- **Work to complete**: Identify and pull out each line of the entries in which "uniaxial" occurs.

Stored data
───

| compound | symmetry | system | functional | remark | calculated E_gap [eV] | experiment |
|---|---|---|---|---|---|---|
| LuBiAl2O6 | P4/mmm | at 5 GPa | HSE06@PBE | - | 4.42 | - |
| Pt3S4Se2 | P-3m1, trigonal | - | rVV10 | - | 0.00 | - |
| quartz (SiO2) | P3_121, trigonal | - | GW (G₀W₀@PBE) | - | 8.83 | band gap = 9.0 eV (quartz, approximate) |
| TiFe2BaO6 | R3, rhombohedral | - | DFT-HSE06 | - | 3.06 | - |
| cubic PbCsBr3 | Pm-3m, cubic | applied [001]–[110] shear of +3.6% | DFT-PBEsol | - | 1.39 | - |
| SnGeSiN4 | P21/m | - | revPBE+D3(BJ) | - | 2.01 | - |
| B13N2 | R-3m, rhombohedral | at 16 gigapascals | DFT-PBEsol | - | 0.00 | - |
| TiBaTe2H2 | Pmm2, orthorhombic | (100) biaxial strain, ε = +1.5% | HSE03 | - | 0.41 | - |
| zabuyelite (Li2CO3) | C2/c | - | DFT-PBE | - | 5.07 | optical gap = 7.5 eV (roughly, between 7.1 and 7.6 eV by the onset's assumed shape, at 295 K, by reflection electron energy loss spectroscopy) |
| antifluorite K2O | Fm-3m | +1.6% uniaxial strain along [111] | GW (G₀W₀@PBE) | - | 3.24 | - |
| LaPd2Si | R-3m | - | DFT-PBE | - | 0.00 | - |
| Mg4Sb2Se | P4/mmm, tetragonal | - | r2SCAN+rVV10 | - | 0.00 | - |
| CoFeMn2 | Pmm2, orthorhombic | ε = +2% along [001], all other strain components zero | DFT (LDA) | doubtful | 0.00 | - |
| V6GaSi | Pm-3 | +3% biaxial strain in the (001) plane | AM05 | - | 0.00 | - |
| Zr2SiPb | Pmn21 | - | DFT-HSE06 | - | 0.00 | - |
| FeMnTi2 | P4/mmm, tetragonal | (001) biaxial strain, ε = +2.25% | DFT-PBE | - | 0.00 | - |
| Al6Mn | Cmcm, orthorhombic | - | DFT-PBE | - | 0.00 | band gap = 0 eV (metallic, no gap) |
| NbTaSc2O8 | I-4, tetragonal | (001) biaxial strain, ε = -3% | DFT-PBEsol | - | 3.45 | - |
| Pt3CoGeSi3 | Pm, monoclinic | at 8 gigapascals | WC | - | 0.00 | - |
| InGaAsSb | R3m | at 6 GPa | mBJ | - | 0.87 | - |
| LiF2 | Cmce, orthorhombic | lattice fixed to that of AgF2 | r2SCAN+rVV10 | - | 0.00 | - |
| Mo3WS6Se2 | Pm, monoclinic | +1% [010] uniaxial strain | r2SCAN+D3(BJ) | - | 0.94 | - |
| hexagonal Na2CO3 | - | +4.5% biaxial (0001) strain at constant perpendicular cell length | HSE06@PBE | - | 4.73 | - |
| Si8C7Ge | Pm, monoclinic | -1.2% [001] uniaxial strain | DFT-PBE | - | 0.00 | - |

───

- **Exercise answer**:
| antifluorite K2O | Fm-3m | +1.6% uniaxial strain along [111] | GW (G₀W₀@PBE) | - | 3.24 | - |
| Mo3WS6Se2 | Pm, monoclinic | +1% [010] uniaxial strain | r2SCAN+D3(BJ) | - | 0.94 | - |
| Si8C7Ge | Pm, monoclinic | -1.2% [001] uniaxial strain | DFT-PBE | - | 0.00 | - |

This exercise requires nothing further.